Facebook has been serving up public listings for over a year now. Unlike most of the site, anybody can view public listings, even non-members. They offer a window into the Facebook world for those who haven’t joined yet, since Facebook doesn’t allow full profiles to be publicly viewable by non-members (unlike MySpace and others). Of course, this window into Facebook comes with a prominent “Sign Up” button, growth still being the main mark of success in the social networking world. The goal is for non-members to stumble across a public listing, see how many friends are already using Facebook, and then join. Economists call this a network effect, and Facebook is shrewdly harnessing it.
Of course, to do this, Facebook is making public every user’s name, photo, and 8 friendship links. Affiliations with organizations, causes, or products are also listed, I just don’t have any on my profile (though my sister does). This is quite a bit of information given away by a feature many active Facebook user are unaware of. Indeed, it’s more information than the Facebook’s own privacy policy indicates is given away. When the feature was launched in 2007, every over-18 user was automatically opted-in, as have been new users since then. You can opt out, but few people do-out of more than 500 friends of mine, only 3 had taken the time to opt out. It doesn’t help that most users are unaware of the feature, since registered users don’t encounter it.
Making matters worse, public listings aren’t protected from crawling. In fact they are designed to be indexed by search engines. In our own experiments, we were able to download over 250,000 public listings per day using a desktop PC and a fairly crude Python script. For a serious data aggregator getting every user’s listing is no sweat. So what can one do with 200 million public listings?
I explored this question along with Jonathan Anderson, Frank Stajano, and Ross Anderson in a new paper which we presented today at the ACM Social Network Systems Workshop in Nuremberg. Facebook’s public listings give us a random sample of the social graph, leading to some interesting exercises in graph theory. As we describe in the paper, it turns out that this sampled graph allows us to approximate many properties of the complete network surprisingly well: degree and centrality of nodes, small dominating sets, short paths, and community structure. These are all things marketers and sociologists alike would love to know for the complete Facebook graph.
This result leads to two interesting conclusions. First, protecting a social graph is hard. Consistent with previous results, we found that giving away a seemingly small amount can allow much information to be inferred. It’s also been shown that anonymising a social graph is almost impossible.
Second, Facebook is developing a track record of releasing features and then being surprised by the privacy implications, from Beacon to NewsFeed and now Public Search. Analogous to security-critical software, where new code is extensively tested and evaluated before being deployed, social networks should have a formal privacy review of all new features before they are rolled out (as, indeed, should other web services which collect personal information). Features like public search listings shouldn’t make it off the drawing board.

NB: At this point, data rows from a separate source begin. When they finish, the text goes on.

crystal; symmetry; case; method; remark; result
MnLa2O2Se2; #115; -; ML-r²SCAN; -; hole mass 2.14 mₑ
RuFe2F8; #12; -; ML-r²SCAN+U+rVV10; -; electron band mass 14.3 mₑ
V2FrSbO8; #147; -; ML-r²SCAN; -; ε_∞ (r2SCAN) 3.18
Bi4CdP4S; #160; -; ML-r²SCAN+rVV10; -; E_f -0.09 eV per atom
C14H17NO2; #4; -; ML-HSE; -; estimated bandgap energy 4.68 eV
ordered BeGe0.5Sn0.5P2; #62; -; ML-r²SCAN; without LO-TO splitting; highest-frequency Γ mode without LO–TO splitting 595 1/cm
ordered AgHg0.5Zn0.5Br2; #121; -; ML-r²SCAN; -; hole mass 1.19 mₑ
ordered Na1.5Li0.5ZnF4; #164; -; ML-r²SCAN; -; hole mass 7.0 mₑ
GaRbSe3; #169; selenium-site vacancy, at the allowed chemical potentials that minimize its formation energy; ML-r²SCAN with HSE06 band edges; further charges may be stable; defect formation energy E^f for a mid-gap Fermi level 0.87 eV
tetragonal LaCuOSe (100)/tetragonal MgF2 (110) heterojunction; -; -; ML-r²SCAN+rVV10 with HSE06 band edges; -; valence band step from MgF2 to LaCuOSe 6.28 eV
GaBiS3; #40; -; an ML model of a calculation of effective masses (r²SCAN on HSE06+D3's structure, without spin-orbit coupling); -; average hole effective mass 1.25 mₑ
(205) Mo5RaAs9 surface; #8; -; ML-r²SCAN; -; surface energy per unit area 0.77 J/m²
AcTm3AlSiPt4; #63; -; ML-r²SCAN; -; B_0 112 GPa
Sr5IrIn2; Pbam; -; ML-r²SCAN; -; modulus of rigidity 13.4 GPa
Nb3Os on Si(111), with segregated As; -; -; ML-r²SCAN with HSE06 band edges; this method failed a lab check; electron Schottky barrier 0.37 eV
rhombohedral MoS2 (0001)/tetragonal BiOBr (001) heterojunction; -; -; ML-r²SCAN+rVV10 with HSE06 band edges; -; valence band step from BiOBr to MoS2 2.17 eV
SrPd2Pb2; P4/nmm; neutral Pb vacancy, Pb-rich; ML-r²SCAN; -; formation energy E_f 1.28 eV
CaHf3Zn6Se14; P213; -; ML-HSE; -; ε_∞ 6.96
Re (0001) in contact with Ga2O3 (010) (β-gallia structure); -; -; ML-r²SCAN+rVV10; this method failed a lab check; work of separation 2.47 J/m²
Li5NiO4; Aea2; (111) surface, from the bulk band edges; ML-HSE; -; ionization potential (IP) 4.89 eV
Re (0001) in contact with Mo2B (101) (CuAl2 type); -; -; ML-r²SCAN+rVV10; this method failed a lab check; work of separation 5.25 J/m²
(21-1) AuSnCs2I5Cl2 surface; #2; from the bulk band edges; ML-r²SCAN+rVV10; -; ionization potential (IP) 6.05 eV
In4Al2BeSb2O13; #5; -; ML-HSE; -; ε_∞ 4.18
Zn4Fe2O7; C2/m; -; ML-r²SCAN+U; without LO-TO splitting; highest-frequency Γ mode without LO–TO splitting 677 1/cm
AlTi4C2As; #187; -; ML-r²SCAN; -; B_0 158 GPa
SnTe3O8; #206; interstitial gold, at the allowed chemical potentials that minimize its formation energy; ML-r²SCAN with HSE06 band edges; further charges may be stable; defect formation energy E^f for a mid-gap Fermi level 2.35 eV
Hf3Sr on amorphous SiO2; -; -; ML-r²SCAN; "a learned potential made the glass; this method failed a lab check"; effective work function 2.88 eV
amorphous Sn71Ge15Zn14 oxide; -; -; ML-r²SCAN; a learned potential made the glass; static k value 13.9
PbUV2O9; P21/c; (010) surface; ML-r²SCAN; -; surface energy per unit area 0.36 J/m²
glassy hafnium silicon bismuth oxide (Si/(Hf+Si+Bi) = 0.11, Bi/(Hf+Si+Bi) = 0.06); -; -; ML-r²SCAN+rVV10; a learned potential made the glass; modulus of elasticity 133 GPa
V3Cs4SiTe3I4; #15; -; ML-r²SCAN; -; estimated bandgap energy 0.95 eV
Ag4GaGeF11; #44; -; ML-r²SCAN; -; hole mass 14.3 mₑ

Another interesting point is this. The Government wants to spend 15 billion pounds on the IMP database of all traffic data – email headers, itemized phone bills, and the like – so that they can track the UK social graph. This paper shows that you don’t need to spend all that money – you can get the social graph just by scraping the public data from Facebook.
Interesting second point. One would suppose that a least a crude review of possible privacy implications would take place before new features/applications are introduced. Which means privacy concerns were either gravely underestimated or blatantly ignored.
You might think so, but Facebook doesn’t seem to value user privacy over the ability to roll out features quickly. I have it from a reliable source that there is no privacy review process for such applications.
Also, you may be interested to know that the story has been picked up by The Guardian!
Also covered on Dark Reading, with a response from Facebook: http://www.darkreading.com/security/privacy/showArticle.jhtml?articleID=216402556
I’m always concerned about joining Facebook because of Facebook’s public page view. Why should anyone looking for me could access my friends’ public profiles? I went through your study Eight Friends are Enough just when I was finishing up my article. I have mentioned it as a recommended reading on my post http://blogs.itworldcanada.com/idol/2009/04/16/you-are-on-google-you-are-internetnal/
I’ve just written my own python script to do exactly this: pull off a social network from people’s public facebook listings. Using the BeautifulSoup library it isn’t actually that hard.
As an extension, I’d love to be logged into facebook whilst trawling. Some users have open profiles on networks, or at least did. University networks are common for this and the amount of information you can pull from people’s profiles rapidly mounts up,
As a second extension, I’d like to do twitter. Whilst real names aren’t the order of the day on twitter it would be interesting and the API makes it much easier to trawl.
I do have one question though: you’ll no doubt have come across users who add everyone they ever meet. As such, a facebook network might not, necessarily, represent the true nature of the individual’s social life; we need more information to make this truly useful, such as how often do these people talk.
So you’ll know who’s met who, but not who’s best friends with who, given the above methods.